Startups & Funding

DeepL, known for text translation, now wants to translate your voice

The text translation leader enters the voice AI race with a full-stack solution for business communication.

Deep Dive

DeepL, the company renowned for its neural machine translation technology, has officially expanded from text into real-time voice translation. The new suite is designed for business-critical use cases like multilingual meetings, customer support, and training sessions. A key feature is its integration with collaboration platforms like Zoom and Microsoft Teams, where participants can hear translated audio or read live captions. The company is also releasing a developer API, enabling businesses to build custom applications, such as for call centers, on top of DeepL's translation engine. CEO Jarek Kutylowski emphasized that voice was a "natural step" after years of perfecting text translation, aiming to solve the latency-versus-accuracy challenge inherent in real-time systems.

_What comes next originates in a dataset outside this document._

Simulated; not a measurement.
{"material": "amorphous Si₂N₂O", "defect": "Ta in place of Si", "method": "These results are calculated by density functional theory, in the hybrid HSE06 unless a key names another functional. The film is modelled by 6 periodic cells, with no surface, which were chosen from 32 for a low energy, a wide gap and few dangling bonds. First the learned potential PET-MAD-S 1.6 quenched 1 from the melt at about 60 K/ps, with springs to keep hot anions from pairing; learned NEP potentials quenched 5 from the melt at about 4 K/ps and a chosen density, with springs against gas molecules, and the learned PET-MAD-S 1.6 annealed those. r²SCAN then aged each by keeping whichever of over 100 local disturbances lowered it, and r²SCAN+rVV10 relaxed it to zero stress. Plain r²SCAN then relaxed its atoms once more. Each site is a random Si atom of a cell. The film only relaxes about the defect, and isn't melted or annealed with it, so an impurity that was there during growth may be bonded otherwise. Our plane-wave PAW DFT code relaxed each charge at fixed volume and spin, first in r²SCAN (500 eV) from distorted starts and from the neighbouring charges' structures, and then in HSE06 (450 eV) from the best of those, at the k-point (¼, ¼, ¼), with Γ too for the band edges. Spin–orbit coupling and zero-point motion are left out. Charged cells have Kumagai and Oba's correction, and vertical levels that of Gake et al., both in our own code, with the film's dielectric constants from perturbation theory in r²SCAN, at Γ in one to three of its cells.", "known_error": "In our tests, mostly on vacancies, H and main-group guests in oxides and nitrides, a site's thermodynamic level in HSE06 moved by 0.05 eV in VASP at the same structures (root mean square), by 0.2 in a cell four times as large, and by 0.2 with 60% more starts, which moved a mean of six sites by 0.1. Most hardly moved, and a few by 1 eV or more. Those starts moved HSE06's vertical levels by 0.4 eV, and formation energies in both HSE06 and r²SCAN by 0.2, apart from two sites in Si₃N₄. Where we compared them, HSE06's gaps of such cells lay from about 1.5 eV under measured ones (SiO₂ and AlN) to about 1 over (Nb₂O₅), so whether a level near an edge is in a real film's gap isn't settled.", "check_against_measurements": "We found no measured level of an identified defect in an amorphous nitride. In HSE06, eleven vertical levels in amorphous oxides were 0.9 eV from measured absorption, photoemission and detrapping energies (root mean square), which misses our bar of 0.6, though an absorption also has the attraction that these leave out. The error in a change was 1.2 eV, against 2.1 for predicting none. HSE06's thermodynamic levels in two silicate glasses failed against redox potentials in melts: under 80% of pairs were in order, and changes were worse than predicting none. A melt compensates each charge and these cells don't, and the errors follow the defect's charge, by about 1 eV for each unit.", "definitions": "A level is the Fermi level at which two relaxed charges are equal in energy, whatever barrier lies between them. A vertical level keeps the atoms of its first charge, and has no attraction between electron and hole. Each method's edges are its own highest filled and lowest empty levels of the same cell with nothing added. They can be tail states, and they and the film's own traps can lie on the miscoordinated atoms that a fast quench leaves. U is the level at which a charge gains an electron less that at which it loses one. It is given only at sites where every carrier is on or beside the defect, and the spin on the Ta changes in both steps with no bond between anions made or broken, so its mean needn't be the difference of the mean levels. A carrier counts as spread if under about half of it lies in a sphere of 15 atoms' volume. So small a cell can't hold a shallow, hydrogen-like state. A state with no unpaired electron is spin-restricted. Each method has its own state of each charge, which is the lowest that it found, except that one with a spread carrier has to be 0.7 eV lower to count, and one with a carrier trapped elsewhere 0.5 eV. Charges that weren't tried can be lower, as the film itself can trap further carriers. A bond is any contact within 0.45 Å of the covalent radii's sum that no third atom bridges at over 80°. Formation energies have the Fermi level at the method's own valence edge, and exchange atoms with bcc Ta and Si. They leave out what the glass itself gained, where undoing the defect shows a gain. If the Ta held all the change, its formal valence would be the charge plus 4. An atom's spin or share is that in its Voronoi cell.", "charges_tried": ["+1", "0", "−1"], "site": "5 of 6", "place_angstrom": [10.75, 4.36, 0.34], "bonds_of_the_Si_that_was_there_in_r2scan": "N at 1.68, N at 1.68, N at 1.72, N at 1.94 Å", "the_host_cells_atoms_by_number_of_bonds_in_r2scan": {"N": {"2": 1, "3": 41, "4": 2}, "O": {"2": 22}, "Si": {"4": 43, "5": 1}}, "structure_before_relaxing_made_from_the_r2scan_host": {"lattice_angstrom": [[11.337, 0.254, -0.166], [0.25, 10.984, -0.148], [-0.163, -0.148, 10.613]], "positions_angstrom": {"N1": [8.77, 9.13, 2.86], "N2": [8.17, 6.69, 4.06], "N3": [2.21, 6.44, 2.21], "N4": [10.74, 3.15, 1.56], "N5": [10.92, 9.67, 0.27], "N6": [0.51, 2.91, 10.1], "N7": [9.17, 7.46, 9.51], "N8": [11.46, 5.09, 3.51], "N9": [9.17, 4.62, 10.14], "N10": [5.64, 9.97, 2.73], "N11": [2.77, 4.83, 10.33], "N12": [8.68, 7.69, 6.68], "N13": [3.48, 1.18, 2.65], "N14": [6.34, 8.63, 5.38], "N15": [10.79, 10.63, 2.88], "N16": [7.32, 0.22, 6.13], "N17": [9.13, 4.55, 5.44], "N18": [8.39, 0.29, 0.86], "N19": [7.36, 4.24, 8.06], "N20": [2.13, 9.41, 2.17], "N21": [6.39, 2.25, 1.66], "N22": [6.63, 4.73, 0.22], "N23": [3.69, 10.61, 0.24], "N24": [2.83, 3.4, 8.26], "N25": [6.66, 5.74, 5.85], "N26": [4.66, 9.15, 8.93], "N27": [-0.02, 8.02, 7.86], "N28": [7.24, 9.33, 8.19], "N29": [7.6, 2.59, 5.81], "N30": [10.2, 1.32, 5.37], "N31": [10.31, 1.21, 9.96], "N32": [4.44, 4.2, 2.03], "N33": [9.78, 2.94, 7.61], "N34": [3.45, 2.3, 0.21], "N35": [5.73, 0.41, 10.11], "N36": [-0.3, 5.66, 1.09], "N37": [4.19, 8.08, 0.94], "N38": [4.15, 10.43, 4.59], "N39": [1.0, 0.55, 1.45], "N40": [5.65, 1.64, 4.31], "N41": [7.08, 4.03, 3.27], "N42": [8.21, 1.09, 3.54], "N43": [3.41, 0.74, 8.56], "N44": [2.04, 3.66, 2.07], "O45": [8.64, 6.83, 1.38], "O46": [0.62, 1.98, 3.82], "O47": [2.84, 9.79, 6.75], "O48": [6.75, 6.8, 8.35], "O49": [4.02, 7.91, 3.65], "O50": [6.67, 9.06, 0.22], "O51": [5.06, 2.29, 6.97], "O52": [0.52, 1.46, 7.72], "O53": [2.27, 8.54, 9.3], "O54": [2.73, 1.44, 6.12], "O55": [5.36, 10.58, 6.89], "O56": [0.43, 7.13, 10.02], "O57": [11.25, 7.84, 2.88], "O58": [0.29, 3.57, 5.98], "O59": [11.05, 6.5, 5.73], "O60": [10.46, 8.98, 5.14], "O61": [1.41, 10.69, 4.75], "O62": [4.72, 5.31, 7.98], "O63": [9.66, 9.9, 8.8], "O64": [2.25, 6.2, 8.05], "O65": [7.69, 2.3, 9.94], "O66": [6.42, 7.59, 2.35], "Si67": [3.5, 2.73, 1.89], "Si68": [10.39, 7.86, 6.36], "Si69": [8.01, 7.57, 2.63], "Si70": [0.58, 3.35, 2.93], "Si71": [7.11, 1.43, 0.35], "Si72": [10.76, 5.04, 5.11], "Si73": [2.3, 3.22, 9.9], "Si74": [8.93, 10.81, 2.35], "Si75": [6.29, 5.47, 7.53], "Si76": [9.74, 10.73, 10.17], "Si77": [7.59, 3.95, 9.79], "Si78": [2.58, -0.01, 1.77], "Si79": [4.69, 0.44, 3.59], "Si80": [3.08, 7.94, 2.29], "Si81": [6.16, 4.05, 1.64], "Si82": [10.33, 8.99, 3.55], "Si83": [6.17, 1.63, 5.98], "Si84": [8.44, 3.68, 6.85], "Si85": [0.15, 1.75, 0.7], "Si86": [1.32, 7.36, 8.69], "Si87": [8.49, 1.17, 5.27], "Si88": [0.49, 6.15, 2.53], "Si89": [9.52, 6.41, 0.11], "Si90": [6.78, 9.85, 6.6], "Si91": [10.94, 2.48, 6.42], "Si92": [6.19, 9.74, 9.46], "Si93": [2.82, 10.85, 5.51], "Si94": [10.83, 2.22, 8.73], "Si95": [7.42, 7.27, 5.51], "Si96": [6.92, 2.29, 3.3], "Si97": [4.01, 0.77, 10.15], "Si98": [7.69, 5.04, 4.53], "Si99": [-0.05, 0.58, 4.32], "Si100": [3.54, 8.89, 10.19], "Si101": [3.5, 2.04, 7.45], "Si102": [8.02, 7.8, 8.29], "Si103": [5.09, 9.05, 4.19], "Si104": [0.59, 9.96, 1.65], "Si105": [10.56, 8.5, 9.36], "Si106": [3.0, 5.06, 1.48], "Si107": [4.04, 10.19, 7.76], "Si108": [3.27, 5.05, 8.63], "Si109": [5.71, 8.76, 1.49], "Ta110": [10.75, 4.36, 0.34]}}, "gap_in_hse06_ev": 4.71, "gap_in_r2scan_ev": 3.81, "levels": [{"charges": "+1/0", "above_valence_edge_in_hse06_ev": 2.5, "below_conduction_edge_in_hse06_ev": 2.21, "above_valence_edge_in_r2scan_ev": 1.96}, {"charges": "0/−1", "above_valence_edge_in_hse06_ev": 3.03, "below_conduction_edge_in_hse06_ev": 1.68, "above_valence_edge_in_r2scan_ev": 2.45}], "vertical_levels": [{"from_charge": "+1", "to_charge": "0", "above_valence_edge_in_hse06_ev": 3.47, "below_conduction_edge_in_hse06_ev": 1.24}, {"from_charge": "0", "to_charge": "+1", "above_valence_edge_in_hse06_ev": 1.54, "below_conduction_edge_in_hse06_ev": 3.18}, {"from_charge": "0", "to_charge": "−1", "above_valence_edge_in_hse06_ev": 4.43, "below_conduction_edge_in_hse06_ev": 0.28}, {"from_charge": "−1", "to_charge": "0", "above_valence_edge_in_hse06_ev": 1.49, "below_conduction_edge_in_hse06_ev": 3.22}], "u_by_charge_in_hse06_ev": {"0": 0.53}, "states_in_hse06": [{"charge": "+1", "unpaired_electrons": 0, "lowest_of_the_charges_tried_at_fermi_levels": "below 2.50 eV", "formation_energy_in_r2scan_ev": -1.09, "correction_included_in_hse06_ev": 0.4, "bonds_of_the_added_Ta": "N at 1.88, N at 1.93, O at 1.94, N at 2.11, N at 2.18 Å", "unpaired_electrons_tried_in_either_method": [0], "starts": {"HSE06": 1, "r²SCAN": 7}, "largest_force_ev_per_angstrom": 0.008, "relaxed_positions_of_atoms_that_moved_over_0.15_angstrom": {"N4": [10.87, 3.43, 1.31], "N5": [10.96, 9.73, 0.14], "N6": [0.78, 2.69, 9.91], "N7": [9.13, 7.65, 9.57], "N9": [9.11, 4.87, 10.04], "N23": [3.51, 10.55, 0.17], "N26": [4.45, 9.06, 8.94], "N27": [-0.02, 7.94, 8.06], "N36": [-0.36, 6.08, 1.1], "O45": [8.44, 6.86, 1.42], "O46": [0.45, 2.1, 3.69], "O52": [0.56, 1.33, 7.55], "O53": [2.0, 7.97, 9.77], "O56": [0.42, 5.63, 9.23], "O57": [11.35, 7.95, 3.05], "O61": [1.43, 10.83, 4.64], "O63": [9.56, 10.13, 8.73], "O64": [2.49, 6.24, 7.9], "O66": [6.36, 7.66, 2.49], "Si70": [0.55, 3.46, 2.8], "Si73": [2.49, 3.15, 9.84], "Si76": [9.72, 10.88, 10.16], "Si85": [0.22, 1.88, 0.64], "Si86": [1.26, 6.92, 8.71], "Si89": [9.37, 6.61, 0.18], "Si92": [6.04, 9.65, 9.46], "Si94": [10.99, 2.1, 8.63], "Si100": [3.36, 8.76, 10.25], "Si105": [10.38, 8.79, 9.23], "Ta110": [11.12, 4.83, -0.25]}}, {"charge": "0", "unpaired_electrons": 1, "carriers": "on or beside the defect", "lowest_of_the_charges_tried_at_fermi_levels": "above 2.50 eV and below 3.03 eV", "formation_energy_in_r2scan_ev": 0.87, "bonds_of_the_added_Ta": "O at 1.95, N at 1.97, N at 2.04, N at 2.11, N at 2.21 Å", "atoms_with_most_spin": [{"atom": "Ta110", "spin": 0.64}], "unpaired_electrons_tried_in_either_method": [1], "starts": {"HSE06": 1, "r²SCAN": 8}, "largest_force_ev_per_angstrom": 0.015, "relaxed_positions_of_atoms_that_moved_over_0.15_angstrom": {"N4": [10.88, 3.4, 1.34], "N6": [0.83, 2.64, 9.93], "N7": [9.11, 7.65, 9.57], "N9": [9.09, 4.89, 10.14], "N23": [3.53, 10.56, 0.19], "N26": [4.46, 9.07, 8.95], "N27": [-0.03, 7.93, 8.07], "N34": [3.62, 2.28, 0.23], "N36": [-0.48, 6.21, 1.15], "O45": [8.27, 6.94, 1.34], "O46": [0.49, 2.09, 3.72], "O52": [0.55, 1.37, 7.57], "O53": [2.01, 8.0, 9.77], "O56": [0.47, 5.65, 9.29], "O57": [11.4, 7.96, 3.12], "O61": [1.43, 10.82, 4.66], "O63": [9.56, 10.12, 8.73], "O64": [2.5, 6.26, 7.91], "O66": [6.32, 7.71, 2.58], "Si70": [0.56, 3.46, 2.81], "Si73": [2.51, 3.14, 9.85], "Si76": [9.73, 10.89, 10.15], "Si86": [1.26, 6.93, 8.72], "Si88": [0.44, 6.29, 2.56], "Si89": [9.33, 6.6, 0.22], "Si92": [6.05, 9.65, 9.47], "Si94": [10.98, 2.17, 8.66], "Si100": [3.37, 8.77, 10.26], "Si105": [10.35, 8.77, 9.25], "Ta110": [11.19, 4.82, -0.19]}}, {"charge": "−1", "unpaired_electrons": 0, "carriers": "on or beside the defect", "lowest_of_the_charges_tried_at_fermi_levels": "above 3.03 eV", "formation_energy_in_r2scan_ev": 3.32, "correction_included_in_hse06_ev": 0.14, "bonds_of_the_added_Ta": "O at 1.93, N at 2.02, N at 2.10, N at 2.12, N at 2.14, Si at 2.55 Å", "other_minima": [{"uncorrected_energy_over_this_in_hse06_ev": 0.56, "unpaired_electrons": 2}], "unpaired_electrons_tried_in_either_method": [0, 2], "starts": {"HSE06": 2, "r²SCAN": 14}, "largest_force_ev_per_angstrom": 0.054, "relaxed_positions_of_atoms_that_moved_over_0.15_angstrom": {"N4": [10.92, 3.39, 1.33], "N5": [10.98, 9.72, 0.14], "N6": [1.04, 2.65, 10.14], "N7": [9.14, 7.62, 9.56], "N9": [9.09, 4.85, 10.07], "N11": [2.97, 4.82, 10.34], "N24": [3.03, 3.4, 8.27], "N26": [4.47, 9.06, 8.96], "N27": [-0.02, 7.92, 8.07], "N29": [7.56, 2.6, 5.62], "N33": [9.57, 2.69, 7.43], "N34": [3.77, 2.3, 0.28], "N36": [-0.41, 6.09, 1.09], "N44": [2.16, 3.69, 2.15], "O45": [8.36, 6.91, 1.34], "O46": [0.5, 2.07, 3.73], "O52": [0.47, 1.63, 7.78], "O53": [2.01, 8.0, 9.77], "O56": [0.5, 5.62, 9.27], "O57": [11.36, 7.92, 3.06], "O63": [9.57, 10.11, 8.74], "O64": [2.51, 6.26, 7.93], "O66": [6.35, 7.67, 2.53], "Si70": [0.57, 3.44, 2.81], "Si73": [2.62, 3.15, 9.93], "Si76": [9.79, 10.92, 10.14], "Si85": [0.3, 1.85, 0.64], "Si86": [1.27, 6.93, 8.73], "Si89": [9.4, 6.53, 0.19], "Si92": [6.08, 9.64, 9.47], "Si94": [10.69, 2.51, 8.75], "Si100": [3.38, 8.76, 10.27], "Si105": [10.36, 8.76, 9.26], "Ta110": [11.24, 4.67, -0.35]}}]}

Currently, the technology operates by converting speech to text, translating it, and then synthesizing speech again. However, DeepL controls this entire stack and plans to develop an end-to-end model that bypasses text entirely for greater speed. The system can learn custom vocabulary, including industry-specific terms and proper names, making it adaptable for specialized professional contexts. The launch places DeepL in direct competition with well-funded startups like Palabra, which focuses on preserving speaker voice, and Sanas, which modifies accents for call centers. The service is currently in an early access phase, with organizations invited to join a waitlist to test its capabilities in real-world scenarios.

Key Points
  • DeepL's new suite offers real-time voice translation for Zoom, Teams, and custom apps via an API.
  • The system focuses on balancing low latency with high accuracy and can learn industry-specific vocabulary.
  • It enters a competitive field against startups like Palabra and Sanas, with plans for an end-to-end voice model.

Why It Matters

This enables seamless multilingual collaboration for global teams and provides scalable customer support in languages with talent shortages.